My dissertation is a case study of the county-level education system in the Mao era from 1949 to 1976. My dissertation initiates with the investigation into the financial feasibility of Mao era’s expansion in education. To illuminate this issue, my research examines the county-level fiscal system. Exploring the county-level fiscal system in the political and social context distinguishes my dissertation from the existing scholarship.
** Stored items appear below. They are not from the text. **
Simulation summary

hexagonal trinickel nitride (P6322), at the r2SCAN equilibrium geometry; HSE06 hybrid DFT; ρλ along the a axis at constant λ 19.2 ×10⁻¹⁶ Ω m²; ρ₀λ product along c (constant mean free path approximation) 9.65 ×10⁻¹⁶ Ω m²; ρλ product (constant mean free path, from the direction-averaged conductivity) 14.5 ×10⁻¹⁶ Ω m²
orthorhombic NiZr3O (Cmcm), DFT-r2SCAN optimised structure, a0 < c0 < b0; DFT (PBEsol); ρλ along the a axis at constant λ 12.2 ×10⁻¹⁶ Ω m²; product of bulk resistivity and electron mean free path for current along b, with constant mean free path 20.0 ×10⁻¹⁶ Ω m²; ρ₀λ product along c (constant mean free path approximation) 17.3 ×10⁻¹⁶ Ω m²; ρλ product (constant mean free path, from the direction-averaged conductivity) 15.8 ×10⁻¹⁶ Ω m²
L12 Ga3Sc (Pm-3m), at the r2SCAN equilibrium geometry; DFT (PBEsol); ρ₀λ figure of merit in the constant-mean-free-path approximation 9.05 ×10⁻¹⁶ Ω m²
C49 hafnium disilicide, structure optimized with r2SCAN, axes chosen so that b > a > c; r2SCAN+SOC; ρλ along the a axis at constant λ 20.4 ×10⁻¹⁶ Ω m²; product of bulk resistivity and electron mean free path for current along b, with constant mean free path 41.4 ×10⁻¹⁶ Ω m²; ρ₀λ product along c (constant mean free path approximation) 16.6 ×10⁻¹⁶ Ω m²; ρλ product (constant mean free path, from the direction-averaged conductivity) 22.5 ×10⁻¹⁶ Ω m²
orthorhombic BiAg2O3 (Pnna), r2SCAN-optimized geometry with lattice parameters a < b < c; r2SCAN meta-GGA (remark: its Fermi surface is small, so slight doping could change this greatly); ρλ along the a axis at constant λ 322 ×10⁻¹⁶ Ω m²; product of bulk resistivity and electron mean free path for current along b, with constant mean free path 95.0 ×10⁻¹⁶ Ω m²; ρ₀λ product along c (constant mean free path approximation) 356 ×10⁻¹⁶ Ω m²; ρλ product (constant mean free path, from the direction-averaged conductivity) 183 ×10⁻¹⁶ Ω m²
Chevrel phase Mo6InSe8, at the r2SCAN equilibrium geometry; DFT (PBEsol); ρλ along the a axis at constant λ 42.9 ×10⁻¹⁶ Ω m²; ρ₀λ product along c (constant mean free path approximation) 41.4 ×10⁻¹⁶ Ω m²; ρλ product (constant mean free path, from the direction-averaged conductivity) 42.4 ×10⁻¹⁶ Ω m²
orthorhombic Sn3Pd (Cmce), r²SCAN geometry, b < c < a setting; r2SCAN+SOC; ρλ along the a axis at constant λ 18.3 ×10⁻¹⁶ Ω m²; product of bulk resistivity and electron mean free path for current along b, with constant mean free path 18.6 ×10⁻¹⁶ Ω m²; ρ₀λ product along c (constant mean free path approximation) 21.3 ×10⁻¹⁶ Ω m²; ρλ product (constant mean free path, from the direction-averaged conductivity) 19.3 ×10⁻¹⁶ Ω m²
α-ThSi2-type lanthanum digermanide (I41/amd), at the r2SCAN equilibrium geometry; r2SCAN+SOC; ρλ along the a axis at constant λ 21.2 ×10⁻¹⁶ Ω m²; ρ₀λ product along c (constant mean free path approximation) 16.5 ×10⁻¹⁶ Ω m²; ρλ product (constant mean free path, from the direction-averaged conductivity) 19.4 ×10⁻¹⁶ Ω m²
L12 Ir3Sc; LAK (remark: not checked against measurements); ρ₀λ figure of merit in the constant-mean-free-path approximation 6.33 ×10⁻¹⁶ Ω m²
tetragonal PdSrGe3 (I4mm), at the r2SCAN equilibrium geometry; DFT (PBEsol); ρλ along the a axis at constant λ 13.6 ×10⁻¹⁶ Ω m²; ρ₀λ product along c (constant mean free path approximation) 20.5 ×10⁻¹⁶ Ω m²; ρλ product (constant mean free path, from the direction-averaged conductivity) 15.3 ×10⁻¹⁶ Ω m²
B2 CuPd; r2SCAN meta-GGA (remark: not checked against measurements); ρ₀λ figure of merit in the constant-mean-free-path approximation 9.81 ×10⁻¹⁶ Ω m²
L21 InTiNi2, at the r2SCAN equilibrium geometry; LAK (remark: the lattice has imaginary phonons at 295 K in one or more functionals); ρ₀λ figure of merit in the constant-mean-free-path approximation 10.5 ×10⁻¹⁶ Ω m²
orthorhombic RhZrP (Pnma), r²SCAN meta-GGA geometry, axes labelled c, a, b from longest to shortest; DFT (PBEsol); ρλ along the a axis at constant λ 139 ×10⁻¹⁶ Ω m²; product of bulk resistivity and electron mean free path for current along b, with constant mean free path 131 ×10⁻¹⁶ Ω m²; ρ₀λ product along c (constant mean free path approximation) 122 ×10⁻¹⁶ Ω m²; ρλ product (constant mean free path, from the direction-averaged conductivity) 130 ×10⁻¹⁶ Ω m²
hexagonal NbPbS2 (P63/mmc), at the r2SCAN equilibrium geometry; LAK; ρλ along the a axis at constant λ 18.6 ×10⁻¹⁶ Ω m²; ρ₀λ product along c (constant mean free path approximation) 52.8 ×10⁻¹⁶ Ω m²; ρλ product (constant mean free path, from the direction-averaged conductivity) 23.7 ×10⁻¹⁶ Ω m²
NiPdGe (P4/nmm), r2SCAN structure; r2SCAN+SOC; ρλ along the a axis at constant λ 25.9 ×10⁻¹⁶ Ω m²; ρ₀λ product along c (constant mean free path approximation) 30.2 ×10⁻¹⁶ Ω m²; ρλ product (constant mean free path, from the direction-averaged conductivity) 27.2 ×10⁻¹⁶ Ω m²
Rh3Te4 (C2/m), r2SCAN structure, axes b < c < a; r2SCAN meta-GGA; ρλ product (constant mean free path, from the direction-averaged conductivity) 21.0 ×10⁻¹⁶ Ω m²
orthorhombic SnNi3 (Pmmn), cell chosen so that a < b; r2SCAN+SOC (remark: not checked against measurements); ρλ along the a axis at constant λ 8.90 ×10⁻¹⁶ Ω m²; product of bulk resistivity and electron mean free path for current along b, with constant mean free path 13.1 ×10⁻¹⁶ Ω m²; ρ₀λ product along c (constant mean free path approximation) 9.65 ×10⁻¹⁶ Ω m²; direction-averaged ρ₀λ product (constant mean free path approximation) 10.3 ×10⁻¹⁶ Ω m²
Rh4Pb5 (Fmmm), r2SCAN structure, axes a < b < c; r2SCAN+SOC; ρλ along the a axis at constant λ 40.7 ×10⁻¹⁶ Ω m²; product of bulk resistivity and electron mean free path for current along b, with constant mean free path 38.3 ×10⁻¹⁶ Ω m²; ρ₀λ product along c (constant mean free path approximation) 21.5 ×10⁻¹⁶ Ω m²; ρλ product (constant mean free path, from the direction-averaged conductivity) 30.9 ×10⁻¹⁶ Ω m²
orthorhombic VNbP (Pnma), r²SCAN meta-GGA geometry, axes labelled c, a, b from longest to shortest; HSE06 hybrid DFT; ρλ along the a axis at constant λ 10.0 ×10⁻¹⁶ Ω m²; product of bulk resistivity and electron mean free path for current along b, with constant mean free path 12.3 ×10⁻¹⁶ Ω m²; ρ₀λ product along c (constant mean free path approximation) 13.8 ×10⁻¹⁶ Ω m²; ρλ product (constant mean free path, from the direction-averaged conductivity) 11.8 ×10⁻¹⁶ Ω m²
B2 PtSc, at the r2SCAN equilibrium geometry; r2SCAN+SOC (remark: the lattice has imaginary phonons at 295 K in one or more functionals); ρ₀λ figure of merit in the constant-mean-free-path approximation 8.28 ×10⁻¹⁶ Ω m²
AlTa2C MAX phase; RPBE (remark: not checked against measurements); ρλ along the a axis at constant λ 10.2 ×10⁻¹⁶ Ω m²; ρ₀λ product along c (constant mean free path approximation) 43.0 ×10⁻¹⁶ Ω m²; direction-averaged ρ₀λ product (constant mean free path approximation) 13.7 ×10⁻¹⁶ Ω m²
orthorhombic Ni2TaTe2 (Pnma), r²SCAN meta-GGA geometry, axes labelled c, a, b from longest to shortest; r2SCAN meta-GGA (remark: without dispersion, so weakly bound layers or chains may lie too far apart); ρλ along the a axis at constant λ 16.2 ×10⁻¹⁶ Ω m²; product of bulk resistivity and electron mean free path for current along b, with constant mean free path 15.5 ×10⁻¹⁶ Ω m²; ρ₀λ product along c (constant mean free path approximation) 426 ×10⁻¹⁶ Ω m²; ρλ product (constant mean free path, from the direction-averaged conductivity) 23.3 ×10⁻¹⁶ Ω m²
tetragonal Ni2BaP2 (I4/mmm), at the r2SCAN equilibrium geometry; r2SCAN meta-GGA; ρλ along the a axis at constant λ 8.15 ×10⁻¹⁶ Ω m²; ρ₀λ product along c (constant mean free path approximation) 25.0 ×10⁻¹⁶ Ω m²; ρλ product (constant mean free path, from the direction-averaged conductivity) 10.5 ×10⁻¹⁶ Ω m²
Mg3Au (P63cm), r2SCAN structure; LAK; ρλ along the a axis at constant λ 15.1 ×10⁻¹⁶ Ω m²; ρ₀λ product along c (constant mean free path approximation) 19.7 ×10⁻¹⁶ Ω m²; ρλ product (constant mean free path, from the direction-averaged conductivity) 16.4 ×10⁻¹⁶ Ω m²
cubic Ti4P3 (I-43d), at the r2SCAN equilibrium geometry; DFT (PBEsol); ρ₀λ figure of merit in the constant-mean-free-path approximation 16.3 ×10⁻¹⁶ Ω m²
orthorhombic RuHfSi (Ima2), structure optimized with r2SCAN, axes chosen so that b > a > c; DFT (PBEsol); ρλ along the a axis at constant λ 13.5 ×10⁻¹⁶ Ω m²; product of bulk resistivity and electron mean free path for current along b, with constant mean free path 71.0 ×10⁻¹⁶ Ω m²; ρ₀λ product along c (constant mean free path approximation) 61.5 ×10⁻¹⁶ Ω m²; ρλ product (constant mean free path, from the direction-averaged conductivity) 28.7 ×10⁻¹⁶ Ω m²
cubic PdAsS (P213), at the r2SCAN equilibrium geometry; HSE06 hybrid DFT; ρ₀λ figure of merit in the constant-mean-free-path approximation 23.7 ×10⁻¹⁶ Ω m²
orthorhombic Ni3Hf2Si4 (Cmce), DFT-r2SCAN optimised structure, a0 < c0 < b0; LAK; ρλ along the a axis at constant λ 14.4 ×10⁻¹⁶ Ω m²; product of bulk resistivity and electron mean free path for current along b, with constant mean free path 39.8 ×10⁻¹⁶ Ω m²; ρ₀λ product along c (constant mean free path approximation) 19.6 ×10⁻¹⁶ Ω m²; ρλ product (constant mean free path, from the direction-averaged conductivity) 20.6 ×10⁻¹⁶ Ω m²
β-strontium disilicide, at the r2SCAN equilibrium geometry; HSE06 hybrid DFT; ρλ along the a axis at constant λ 20.8 ×10⁻¹⁶ Ω m²; ρ₀λ product along c (constant mean free path approximation) 38.6 ×10⁻¹⁶ Ω m²; ρλ product (constant mean free path, from the direction-averaged conductivity) 24.6 ×10⁻¹⁶ Ω m²
NaLuPd6O8 (Pm-3), r2SCAN structure; LAK (remark: it has a gap, or nearly one, in some functional, so may be no metal); ρ₀λ figure of merit in the constant-mean-free-path approximation 109 ×10⁻¹⁶ Ω m²
Lu6Ni2Sn (Immm), r2SCAN structure, axes a < b < c; HSE06 hybrid DFT; ρλ along the a axis at constant λ 47.6 ×10⁻¹⁶ Ω m²; product of bulk resistivity and electron mean free path for current along b, with constant mean free path 72.8 ×10⁻¹⁶ Ω m²; ρ₀λ product along c (constant mean free path approximation) 74.4 ×10⁻¹⁶ Ω m²; ρλ product (constant mean free path, from the direction-averaged conductivity) 62.3 ×10⁻¹⁶ Ω m²
half-Heusler NiMgSb; DFT (PBEsol) (remark: not checked against measurements); ρ₀λ figure of merit in the constant-mean-free-path approximation 10.3 ×10⁻¹⁶ Ω m²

The overarching argument of the whole dissertation is that the education expansion, the state’s heavy extraction, and political campaigns formed a mutually beneficial triad, which exacerbated both the urban-rural divide and gender inequality. This overarching argument consists of two sub-arguments: the first sub-argument, elaborated in chapters 1 and 2, argues that education expansion, intensive extraction, and political campaigns not only coexisted but also benefited each other. The other sub-argument, presented in chapter 3 and 4, contends that this mutually beneficial relationship intensified the urban-rural divide and amplified gender inequality. Chapter 3 focuses on the reappearance of traditional private schools in rural areas during the early 1960s, a phenomenon resulting from the state's abandonment of villages. Chapter 4 investigates 99 sexual assault cases in elementary schools in one county during the Mao era. In the 99 cases, 99 elementary school teachers sexually assaulted at least 331 students. The chapter argues that the punishment for sexual assault in elementary schools was highly politicized, which was not necessarily bad for victims, but could separate their sufferings from the sentencing process. The politicization not only means coincidence with the campaigns, but also a close relationship between the punishments and political campaigns. My field work on the urban-rural divide and the research on the sexual assault throughout the Mao era fill out the blanks in the existing scholarship. Chapter 5 examines how political campaigns, resource extraction, education policies, the urban-rural divide, gender, and other local factors influenced the personal experiences of minban teachers.